**Task instructions**
From the article about the Carmelite nuns and Corazon Aquino, list every direct quotation it attributes to Aquino herself.

**Text passage**
CARMELITE NUNS. Rappler interviews Carmelite nuns who were with Cory Aquino in February 1986 on the eve of the People Power Revolution

Ryan Macasero/Rappler file photo

Carmelite sisters recall how they helped protect the country's first female president and ultimately, restore Philippine democracy, 30 years ago

CEBU CITY, Philippines – It was February 22, 1986. Night was falling in Cebu City.

A car approached the locked gates and towering walls of the Carmelites Monastery in Barangay Mabolo.  The driver honked his horn in a pattern agreed upon with the nuns as a way to identify himself.

Mother Superior Aimee heard the honking and ordered the gates opened.

The driver of the car was Assemblyman Antonio Cuenco. His passenger: Corazon Aquino, the opponent of dictator Ferdinand Marcos and disputed winner of the 1986 snap election.

Also in the car was Cuenco’s wife, Nancy, who made the frantic call to the nuns after receiving word that Marcos had issued a “shoot to kill order” against Aquino in Cebu.

‘They’ll have to kill us first’

“Are we safe here?” a worried Aquino asked Carmelite Mother Superior Aimee when she arrived in the compound.

“They’ll have to kill us first,” Mother Aimee reassured Cory.

These were words the widow of opposition leader Benigno Aquino Jr needed to hear.  She had every reason to be afraid.

In 1983, her husband was gunned down at the tarmac of the Manila International Airport upon his arrival from the United States. Three years later, on February 11, 1986, anti-Marcos leader and former Antique governor Evelio Javier was shot dead in broad daylight by masked gunmen at the Antique capital.

On that same day, poll watchdog National Citizens’ Movement for Free Elections (NAMFREL) conducted its own count of the snap election and declared Aquino the winner; the Commission on Elections (Comelec) named Marcos the victor, and proclaimed him president.

Cory was in Cebu to appeal for civil disobedience by boycotting companies owned by Marcos cronies and payment of taxes.

In public, Aquino was confident and indignant. “I am not afraid,” she told Cebuanos at a press conference.

“I would like Mr Marcos and his supporters to think many times before they think of rubbing me out because look what happened when they eliminated Ninoy,” she told supporters.

“For almost 11 years, he was not seen by the Filipino people, but when he was killed, the Filipino people were awakened,” she added.

**Extracted material**

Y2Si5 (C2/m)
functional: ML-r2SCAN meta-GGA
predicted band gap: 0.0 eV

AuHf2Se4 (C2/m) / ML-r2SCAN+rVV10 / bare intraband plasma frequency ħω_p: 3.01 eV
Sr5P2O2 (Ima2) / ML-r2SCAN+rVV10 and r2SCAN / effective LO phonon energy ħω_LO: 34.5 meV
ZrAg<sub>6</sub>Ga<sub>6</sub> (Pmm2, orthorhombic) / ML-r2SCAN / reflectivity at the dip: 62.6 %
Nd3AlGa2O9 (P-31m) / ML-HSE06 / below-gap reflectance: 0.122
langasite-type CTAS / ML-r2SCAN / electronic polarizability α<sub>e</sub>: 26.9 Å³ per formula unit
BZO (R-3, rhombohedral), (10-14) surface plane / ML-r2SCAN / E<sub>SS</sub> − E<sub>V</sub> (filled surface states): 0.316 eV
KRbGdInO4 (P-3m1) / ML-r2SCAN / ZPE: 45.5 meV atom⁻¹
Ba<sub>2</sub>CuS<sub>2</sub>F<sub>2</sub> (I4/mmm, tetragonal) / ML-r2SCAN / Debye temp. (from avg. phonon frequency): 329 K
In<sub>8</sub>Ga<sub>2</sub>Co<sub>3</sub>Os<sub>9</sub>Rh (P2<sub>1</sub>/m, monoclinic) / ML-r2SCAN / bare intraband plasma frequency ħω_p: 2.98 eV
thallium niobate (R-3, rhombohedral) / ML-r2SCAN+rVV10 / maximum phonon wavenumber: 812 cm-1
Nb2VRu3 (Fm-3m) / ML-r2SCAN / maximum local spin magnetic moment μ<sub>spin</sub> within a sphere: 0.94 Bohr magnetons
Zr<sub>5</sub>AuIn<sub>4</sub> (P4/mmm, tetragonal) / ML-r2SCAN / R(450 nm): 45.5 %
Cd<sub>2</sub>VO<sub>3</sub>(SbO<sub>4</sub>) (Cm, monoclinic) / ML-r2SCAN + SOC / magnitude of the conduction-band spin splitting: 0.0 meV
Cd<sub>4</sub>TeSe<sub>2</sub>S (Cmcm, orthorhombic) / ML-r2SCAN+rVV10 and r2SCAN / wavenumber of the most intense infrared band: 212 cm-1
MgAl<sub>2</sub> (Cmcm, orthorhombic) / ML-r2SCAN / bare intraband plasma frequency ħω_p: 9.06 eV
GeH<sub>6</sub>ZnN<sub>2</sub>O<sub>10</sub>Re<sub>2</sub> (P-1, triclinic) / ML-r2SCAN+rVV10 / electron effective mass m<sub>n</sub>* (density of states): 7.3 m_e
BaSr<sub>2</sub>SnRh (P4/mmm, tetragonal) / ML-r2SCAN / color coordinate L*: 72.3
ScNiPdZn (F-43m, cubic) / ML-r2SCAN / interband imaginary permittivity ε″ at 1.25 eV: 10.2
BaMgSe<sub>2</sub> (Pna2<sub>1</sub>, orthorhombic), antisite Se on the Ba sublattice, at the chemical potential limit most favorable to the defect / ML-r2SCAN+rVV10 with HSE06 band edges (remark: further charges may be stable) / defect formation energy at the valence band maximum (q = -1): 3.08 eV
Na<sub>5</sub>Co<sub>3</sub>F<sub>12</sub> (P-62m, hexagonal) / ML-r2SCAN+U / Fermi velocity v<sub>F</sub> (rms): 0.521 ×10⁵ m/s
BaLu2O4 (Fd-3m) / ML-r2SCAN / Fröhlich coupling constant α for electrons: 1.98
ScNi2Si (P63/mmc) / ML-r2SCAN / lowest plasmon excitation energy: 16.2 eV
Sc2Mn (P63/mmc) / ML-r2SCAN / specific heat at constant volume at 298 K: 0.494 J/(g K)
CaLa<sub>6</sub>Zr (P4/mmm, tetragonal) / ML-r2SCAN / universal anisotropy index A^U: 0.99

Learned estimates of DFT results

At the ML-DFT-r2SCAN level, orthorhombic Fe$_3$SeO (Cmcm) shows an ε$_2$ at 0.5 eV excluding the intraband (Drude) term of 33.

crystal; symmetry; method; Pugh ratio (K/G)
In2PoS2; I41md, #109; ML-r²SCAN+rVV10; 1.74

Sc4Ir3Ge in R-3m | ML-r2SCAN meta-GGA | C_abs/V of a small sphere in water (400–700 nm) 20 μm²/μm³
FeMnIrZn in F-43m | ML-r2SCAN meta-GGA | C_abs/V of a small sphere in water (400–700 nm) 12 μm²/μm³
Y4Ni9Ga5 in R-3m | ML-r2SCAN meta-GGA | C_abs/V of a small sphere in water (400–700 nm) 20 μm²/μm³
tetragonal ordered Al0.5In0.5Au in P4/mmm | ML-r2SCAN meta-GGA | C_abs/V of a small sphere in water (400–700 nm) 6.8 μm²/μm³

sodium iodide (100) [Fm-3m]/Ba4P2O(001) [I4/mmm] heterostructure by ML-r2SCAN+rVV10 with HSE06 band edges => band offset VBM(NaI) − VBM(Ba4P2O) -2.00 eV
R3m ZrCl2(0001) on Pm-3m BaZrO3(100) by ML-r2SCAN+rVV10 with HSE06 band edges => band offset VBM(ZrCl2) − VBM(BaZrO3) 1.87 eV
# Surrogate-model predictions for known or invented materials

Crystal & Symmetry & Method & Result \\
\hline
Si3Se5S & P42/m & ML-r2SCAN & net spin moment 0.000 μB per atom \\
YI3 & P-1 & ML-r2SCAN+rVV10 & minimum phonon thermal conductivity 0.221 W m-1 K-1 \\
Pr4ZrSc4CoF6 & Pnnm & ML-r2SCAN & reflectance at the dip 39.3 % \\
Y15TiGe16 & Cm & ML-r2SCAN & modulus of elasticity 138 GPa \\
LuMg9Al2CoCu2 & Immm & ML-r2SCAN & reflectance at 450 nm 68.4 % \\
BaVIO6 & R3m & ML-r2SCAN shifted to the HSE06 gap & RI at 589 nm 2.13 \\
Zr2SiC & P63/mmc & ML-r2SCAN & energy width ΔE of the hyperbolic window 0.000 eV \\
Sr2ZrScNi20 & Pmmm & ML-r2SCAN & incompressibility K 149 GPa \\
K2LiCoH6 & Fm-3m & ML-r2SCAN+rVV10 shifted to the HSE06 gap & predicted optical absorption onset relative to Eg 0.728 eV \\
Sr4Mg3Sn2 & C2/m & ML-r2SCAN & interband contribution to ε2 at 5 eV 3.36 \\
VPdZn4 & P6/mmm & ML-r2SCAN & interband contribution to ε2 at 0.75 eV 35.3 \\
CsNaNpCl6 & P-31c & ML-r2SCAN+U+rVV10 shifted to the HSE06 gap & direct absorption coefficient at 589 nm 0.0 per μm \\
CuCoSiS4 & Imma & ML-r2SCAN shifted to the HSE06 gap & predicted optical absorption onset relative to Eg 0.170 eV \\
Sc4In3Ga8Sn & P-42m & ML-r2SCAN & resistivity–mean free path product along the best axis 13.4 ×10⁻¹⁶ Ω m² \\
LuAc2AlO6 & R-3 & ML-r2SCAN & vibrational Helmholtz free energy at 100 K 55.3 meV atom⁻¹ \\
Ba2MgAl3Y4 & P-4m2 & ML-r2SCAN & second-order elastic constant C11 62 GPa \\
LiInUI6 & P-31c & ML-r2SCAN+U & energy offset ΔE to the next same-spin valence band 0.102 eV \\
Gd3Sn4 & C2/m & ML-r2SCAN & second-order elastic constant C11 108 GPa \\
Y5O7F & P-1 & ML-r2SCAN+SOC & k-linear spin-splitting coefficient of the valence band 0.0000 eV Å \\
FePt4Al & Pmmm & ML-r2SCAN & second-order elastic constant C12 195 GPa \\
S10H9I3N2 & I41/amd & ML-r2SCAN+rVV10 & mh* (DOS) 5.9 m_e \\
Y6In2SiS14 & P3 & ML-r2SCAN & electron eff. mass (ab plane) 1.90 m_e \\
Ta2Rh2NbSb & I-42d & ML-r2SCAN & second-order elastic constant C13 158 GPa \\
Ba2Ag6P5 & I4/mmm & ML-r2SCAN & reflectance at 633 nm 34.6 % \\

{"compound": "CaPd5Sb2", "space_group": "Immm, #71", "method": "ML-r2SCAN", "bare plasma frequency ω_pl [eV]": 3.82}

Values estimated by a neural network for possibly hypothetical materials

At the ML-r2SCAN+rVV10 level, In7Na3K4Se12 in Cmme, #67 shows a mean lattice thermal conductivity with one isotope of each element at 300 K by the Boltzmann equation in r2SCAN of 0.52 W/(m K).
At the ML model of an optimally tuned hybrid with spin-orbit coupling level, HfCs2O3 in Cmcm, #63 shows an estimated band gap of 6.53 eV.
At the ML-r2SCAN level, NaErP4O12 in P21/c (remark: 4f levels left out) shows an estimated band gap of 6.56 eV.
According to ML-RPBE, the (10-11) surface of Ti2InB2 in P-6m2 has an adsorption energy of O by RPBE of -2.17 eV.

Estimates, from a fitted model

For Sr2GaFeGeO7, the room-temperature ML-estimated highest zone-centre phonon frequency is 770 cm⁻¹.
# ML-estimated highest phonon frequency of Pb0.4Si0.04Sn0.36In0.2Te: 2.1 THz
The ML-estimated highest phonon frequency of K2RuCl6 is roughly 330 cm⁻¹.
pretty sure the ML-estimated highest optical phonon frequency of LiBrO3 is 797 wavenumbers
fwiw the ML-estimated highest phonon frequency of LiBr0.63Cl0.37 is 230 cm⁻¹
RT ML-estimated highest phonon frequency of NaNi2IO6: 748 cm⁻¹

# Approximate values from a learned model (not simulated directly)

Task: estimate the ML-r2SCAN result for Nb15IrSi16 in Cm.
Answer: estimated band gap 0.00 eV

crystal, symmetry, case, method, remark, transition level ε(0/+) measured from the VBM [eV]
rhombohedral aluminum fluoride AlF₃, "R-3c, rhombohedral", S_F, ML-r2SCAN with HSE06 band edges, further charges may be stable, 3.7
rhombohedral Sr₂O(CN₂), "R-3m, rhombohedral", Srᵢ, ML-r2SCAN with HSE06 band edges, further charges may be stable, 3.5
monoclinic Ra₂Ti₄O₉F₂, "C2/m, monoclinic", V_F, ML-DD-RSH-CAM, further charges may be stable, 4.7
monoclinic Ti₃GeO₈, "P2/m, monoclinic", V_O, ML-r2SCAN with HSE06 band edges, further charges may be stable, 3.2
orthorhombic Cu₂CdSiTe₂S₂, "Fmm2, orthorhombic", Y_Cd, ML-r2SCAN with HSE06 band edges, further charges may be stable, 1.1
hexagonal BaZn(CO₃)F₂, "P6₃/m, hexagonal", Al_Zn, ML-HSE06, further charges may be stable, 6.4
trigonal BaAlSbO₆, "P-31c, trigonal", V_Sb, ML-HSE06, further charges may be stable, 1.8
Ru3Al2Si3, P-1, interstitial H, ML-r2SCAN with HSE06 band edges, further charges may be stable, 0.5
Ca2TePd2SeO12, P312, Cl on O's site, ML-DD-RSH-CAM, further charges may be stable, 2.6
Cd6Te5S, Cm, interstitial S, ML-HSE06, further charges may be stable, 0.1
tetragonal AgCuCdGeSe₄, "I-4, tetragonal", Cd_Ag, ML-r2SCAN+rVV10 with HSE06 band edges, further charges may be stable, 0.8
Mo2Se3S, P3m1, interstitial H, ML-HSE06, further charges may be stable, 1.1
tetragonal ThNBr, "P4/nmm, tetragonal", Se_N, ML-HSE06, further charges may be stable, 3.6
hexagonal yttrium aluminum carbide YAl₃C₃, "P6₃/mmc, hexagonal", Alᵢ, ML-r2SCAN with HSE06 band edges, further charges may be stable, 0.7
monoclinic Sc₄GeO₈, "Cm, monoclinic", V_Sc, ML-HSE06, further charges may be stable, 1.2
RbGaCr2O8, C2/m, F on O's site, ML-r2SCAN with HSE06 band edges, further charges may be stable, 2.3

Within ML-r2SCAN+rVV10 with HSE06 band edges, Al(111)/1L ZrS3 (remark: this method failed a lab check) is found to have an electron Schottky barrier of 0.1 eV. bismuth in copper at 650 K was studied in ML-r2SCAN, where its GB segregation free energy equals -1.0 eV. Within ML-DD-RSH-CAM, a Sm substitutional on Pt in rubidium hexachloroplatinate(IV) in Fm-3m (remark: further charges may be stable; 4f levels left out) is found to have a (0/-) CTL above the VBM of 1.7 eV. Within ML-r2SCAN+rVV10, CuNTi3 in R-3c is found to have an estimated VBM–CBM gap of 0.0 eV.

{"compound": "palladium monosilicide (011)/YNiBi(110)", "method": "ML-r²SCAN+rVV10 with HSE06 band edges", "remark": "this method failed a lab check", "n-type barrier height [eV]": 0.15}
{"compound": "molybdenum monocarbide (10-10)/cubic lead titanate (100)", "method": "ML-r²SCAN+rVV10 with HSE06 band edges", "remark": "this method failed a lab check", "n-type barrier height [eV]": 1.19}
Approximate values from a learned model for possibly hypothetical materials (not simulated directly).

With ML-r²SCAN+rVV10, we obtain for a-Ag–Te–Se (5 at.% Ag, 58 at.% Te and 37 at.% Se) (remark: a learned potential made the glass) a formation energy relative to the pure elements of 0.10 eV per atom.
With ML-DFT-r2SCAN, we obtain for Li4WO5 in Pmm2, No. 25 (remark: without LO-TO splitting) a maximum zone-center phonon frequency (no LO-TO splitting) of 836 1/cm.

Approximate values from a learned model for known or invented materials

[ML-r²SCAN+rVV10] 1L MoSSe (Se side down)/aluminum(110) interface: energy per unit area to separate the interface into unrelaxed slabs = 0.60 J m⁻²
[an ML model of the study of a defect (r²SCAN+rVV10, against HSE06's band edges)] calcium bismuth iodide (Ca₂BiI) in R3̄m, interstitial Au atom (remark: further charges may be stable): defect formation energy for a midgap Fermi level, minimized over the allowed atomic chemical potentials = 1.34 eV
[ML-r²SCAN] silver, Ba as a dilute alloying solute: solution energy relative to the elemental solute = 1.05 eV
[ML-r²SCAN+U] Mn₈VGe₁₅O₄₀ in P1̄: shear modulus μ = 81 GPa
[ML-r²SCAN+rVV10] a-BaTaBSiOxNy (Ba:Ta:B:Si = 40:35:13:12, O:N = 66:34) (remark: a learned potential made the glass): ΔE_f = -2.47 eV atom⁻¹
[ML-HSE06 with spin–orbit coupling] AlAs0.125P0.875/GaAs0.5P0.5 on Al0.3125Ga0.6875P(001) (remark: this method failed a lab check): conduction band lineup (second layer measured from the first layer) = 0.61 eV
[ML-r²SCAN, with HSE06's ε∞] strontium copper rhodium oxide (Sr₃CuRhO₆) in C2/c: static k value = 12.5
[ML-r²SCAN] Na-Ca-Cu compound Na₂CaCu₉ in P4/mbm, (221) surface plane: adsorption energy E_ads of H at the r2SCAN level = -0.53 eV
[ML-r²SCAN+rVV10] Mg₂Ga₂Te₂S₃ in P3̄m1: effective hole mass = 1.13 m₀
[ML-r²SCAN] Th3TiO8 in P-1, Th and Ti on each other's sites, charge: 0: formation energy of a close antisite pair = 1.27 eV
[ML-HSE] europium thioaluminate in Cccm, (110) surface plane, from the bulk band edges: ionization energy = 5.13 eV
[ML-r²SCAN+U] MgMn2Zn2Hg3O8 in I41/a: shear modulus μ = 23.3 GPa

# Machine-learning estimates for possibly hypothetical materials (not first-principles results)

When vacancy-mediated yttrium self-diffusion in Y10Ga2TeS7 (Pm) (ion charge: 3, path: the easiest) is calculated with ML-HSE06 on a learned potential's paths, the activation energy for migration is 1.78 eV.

**Answer box**
- "Are we safe here?"
- "I am not afraid."
- "I would like Mr Marcos and his supporters to think many times before they think of rubbing me out because look what happened when they eliminated Ninoy."
- "For almost 11 years, he was not seen by the Filipino people, but when he was killed, the Filipino people were awakened."